Only Republican Party Secretary Chris Fields, himself a black man, made the sensible point that a poor analogy does not make the maker a racist, an anti-semite or whatever the subject matter of the analogy.

City Pages, naturally, was not to be outdone in the faux outrage department. They have low information readers to pander to! "Chisago County Republican Party Publishes Extremely Racist Facebook Post." Where to begin?

Is there a secret, brain-dead liberal stylebook that could be shared with us knuckledraggers so we know when something is: 1. a racial slur, 2. a racially insensitive term, 3. a connotation, 4. racist and 5. extremely racist. Actually, we've no need of it. We know how the terms are applied. We just remain amused at how well media regards themselves. It's like they don't think anyone is watching. As someone said, journalism is the only business where what the customer of the product thinks is unimportant. You can read the City Pages article by clicking here.

You can read the brief coverage given by the Pioneer Press by clicking here. The Pioneer Press used an Associated Press story when it covered the Winkler Uncle Tom tweet.

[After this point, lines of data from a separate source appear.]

DFT results

Within r2SCAN+rVV10, Bi$_3$CeTl$_4$S$_8$ (R$\bar{3}$m) is found to have a volume of 27.1 Å³/atom.
Within r2SCAN+rVV10, C18H20N4O6 (P-1) is found to have an electron density of states mass of 8.3 m_e, an effective density of conduction states at 300 K of 5.9e+20 per cm³, a distance to the next conduction band of 1.16 eV, a hole mass of 8.8 m_e, a hole density of states mass of 9.6 m_e and an effective density of valence states at 300 K of 7.5e+20 per cm³.
Within r2SCAN+rVV10, Pb$_2$AgKI$_6$ (R3) is found to have a calculated least direct gap of 2.60 eV and a calculated band gap with spin-orbit coupling of 1.54 eV.
Within r2SCAN+U, Co$_3$O$_5$B (Pbam) is found to have a bulk modulus of 189 GPa.
Within r2SCAN+U, MoCaLiF$_6$ (P4$_2$nm) is found to have an effective density of valence states at 300 K of 2.1e+21 per cm³, a distance to the next valence band of its spin of 0.00 eV and a distance to the valence top of the other spin of 2.88 eV.
PuCuBaTe$_3$ (Cmcm) was studied in r2SCAN+rVV10, where its hole mass (along c) equals 0.34 m_e and its hole mass (along a) equals 1.0 m_e.
Ac3Al4Sn2 (C2/m) was studied in r2SCAN, where its plasma frequency equals 3.18 eV, its rms Fermi velocity equals 5.94 ×10⁵ m/s, its resistivity times mean free path equals 29.7 ×10⁻¹⁶ Ω m², its lowest plasma frequency equals 2.58 eV, its highest plasma frequency equals 3.47 eV and its resistivity times mean free path along best axis equals 25.1 ×10⁻¹⁶ Ω m².
Within r2SCAN, CuPd$_5$Fe$_4$ (P4/mmm) is found to have a states at the Fermi level per eV per atom of its element (Fe 3d) of 0.89, a states at the Fermi level per eV per atom of its element (Pd 4d) of 0.24 and a states at the Fermi level per eV per atom of its element (Cu 3d) of 0.20.
Within r2SCAN, WZr$_3$N$_6$ (Cmc2$_1$) is found to have a gap slope with pressure of -13.5 meV/GPa, a calculated gap slope with log volume of 2.50 eV, a calculated least direct gap slope with log volume of 3.15 eV and a hydrostatic bulk modulus of 186 GPa.
Y$_5$Se$_5$S$_2$ (C2/m) was studied in r2SCAN+rVV10, where its nearest neighbours (Y–S) equals 2.68 Å and its nearest neighbours (Y–Se) equals 2.79 Å.
Within r2SCAN, Sr3IrC4 (C2/m) is found to have a shear modulus of 24.7 GPa, a Young's modulus of 65.1 GPa, a Poisson ratio of 0.32, a density of 5.53 g/cm³, a hydrostatic bulk modulus of 58.4 GPa and a universal anisotropy index of 4.2.
wolframite-type magnesium molybdate (P2/c) was studied in r2SCAN, where its calculated band gap equals 2.91 eV. In the lab, MgMoO4 (C2/m) shows an optical gap of 4.97 eV (the energy at which the edge's Urbach tails converge, from 100 to 500 K, by optical absorption, on a single crystal).
BaIr2Al2 (P4/nmm) was studied in r2SCAN, where its shear modulus equals 39.6 GPa, its Young's modulus equals 105 GPa, its Poisson ratio equals 0.32, its density equals 9.51 g/cm³, its hydrostatic bulk modulus equals 98.1 GPa and its universal anisotropy index equals 0.22.
Ga$_7$AgLa$_2$ (P4mm) was studied in r2SCAN, where its interband ε2 (0.5 eV) equals 74, its interband ε2 (0.75 eV) equals 60, its interband ε2 (1 eV) equals 54, its interband ε2 (1.25 eV) equals 38, its interband ε2 (1.5 eV) equals 33 and its interband ε2 (2 eV) equals 26.
Within r2SCAN, Ga$_2$Co$_7$Sc$_3$ (R$\bar{3}$m) is found to have a nearest neighbours (Co–Co) of 2.38 Å, a nearest neighbours (Co–Ga) of 2.43 Å, a nearest neighbours (Sc–Co) of 2.80 Å and a nearest neighbours (Sc–Ga) of 2.88 Å.
Am$_2$OI$_3$ (C2/m) was studied in r2SCAN+rVV10, where its magnetisation equals 0.79 T and its spin polarisation at Fermi level equals 100 %.
Zn$_2$CuSr (R3m) was studied in r2SCAN, where its elastic constant (C11) equals 124 GPa, its elastic constant (C12) equals 45.0 GPa, its elastic constant (C13) equals 16.3 GPa, its elastic constant (C33) equals 84.0 GPa, its elastic constant (C44) equals 9.6 GPa and its elastic constant (C14) equals 2.4 GPa.
Na2Tl3OsO6 (C2/m) was studied in r2SCAN, where its magnetisation equals 0.064 T and its spin polarisation at Fermi level equals 99 %.
K2NiSnO4 (C2) was studied in r2SCAN+U, where its formation energy equals -1.60 eV/atom.
Within r2SCAN, LaHfTa3O11 (C2) is found to have an electrons per atom (filled shells, Ta 5d) of 2.3, a band centre from the valence band top (filled shells, Ta 5d) of -3.80 eV, an electrons per atom (filled shells, O 2p) of 4.9 and a band centre from the valence band top (filled shells, O 2p) of -2.38 eV.
Within r2SCAN+rVV10, CuSbAsTe (R-3m) is found to have a wavelength (dip in reflectance) of 550 nm and a reflectance (dip in reflectance) of 29 %.
Sn$_2$Pd$_3$Ca$_2$ (R3m) was studied in r2SCAN, where its states at the Fermi level equals 0.58 per eV per atom.
CrFe$_4$Li$_3$O$_8$ (C2/m) was studied in r2SCAN+U, where its calculated least direct gap equals 0.48 eV.
GaInBa$_2$ (Amm2) was studied in r2SCAN, where its calculated band gap equals 0.00 eV.
Cu2HgSnS4 (I-42m) was studied in r2SCAN, where its electrons per atom (filled shells, Cu 3d) equals 9.7, its band centre from the Fermi level (filled shells, Cu 3d) equals -1.91 eV, its electrons per atom (filled shells, Hg 5d) equals 10, its band centre from the Fermi level (filled shells, Hg 5d) equals -7.38 eV, its electrons per atom (filled shells, Sn 5s) equals 1.3 and its band centre from the Fermi level (filled shells, Sn 5s) equals -9.12 eV.
Within r2SCAN, okayamalite (Ca$_2$SiB$_2$O$_7$) is found to have a hole mass (in the ab plane) of 6.5 m_e and a hole mass (along c) of 9.9 m_e.
Within r2SCAN, Mo$_3$W (Pm$\bar{3}$n) is found to have an elastic constant (C11) of 536 GPa, an elastic constant (C12) of 150 GPa and an elastic constant (C44) of 78.7 GPa.
Ti$_3$Dy$_2$Si$_4$ (P4$_1$2$_1$2) was studied in r2SCAN, where its formation energy equals -0.86 eV/atom.
Within r2SCAN+rVV10, PbYInBr6 (P-31c) is found to have a calculated band gap of 3.31 eV.
molybdenum oxytetrachloride (MoOCl$_4$) (P$\bar{1}$) was studied in r2SCAN + SOC, where its valence spin splitting equals 0.00 meV, its valence spin splitting coefficient α equals 0.00 eV Å, its conduction spin splitting equals 0.00 meV and its conduction spin splitting coefficient α equals 0.00 eV Å.
AlPt$_2$Ba$_2$ (C2/c) was studied in r2SCAN, where its plasma frequency equals 2.10 eV, its rms Fermi velocity equals 4.31 ×10⁵ m/s, its resistivity times mean free path equals 51.6 ×10⁻¹⁶ Ω m², its lowest plasma frequency equals 1.76 eV, its highest plasma frequency equals 2.55 eV and its resistivity times mean free path along best axis equals 36.8 ×10⁻¹⁶ Ω m².
cubic Laves phase Ni$_2$Pr was studied in r2SCAN, where its mean Bader basin volume (Pr) equals 18.6 Å³ and its mean Bader basin volume (Ni) equals 15.0 Å³.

It's not often that Minnesota republicans and democrats both have a racially tinged story with which they must deal. Here, each had one within five months of the other. The vastly different ways local media handled each instance tells a reasonable person all they need to know about the state of play for republicans in the local media market.

Republicans in Minnesota are particularly inept at messaging. When they find themselves in a jam, unfortunately usually of our own making, they cannot rely, like our friends on the other side, on the good graces of the media to tamp down the controversy, to have our backs.

Like national media, local media have taken sides. We pretend otherwise at our peril.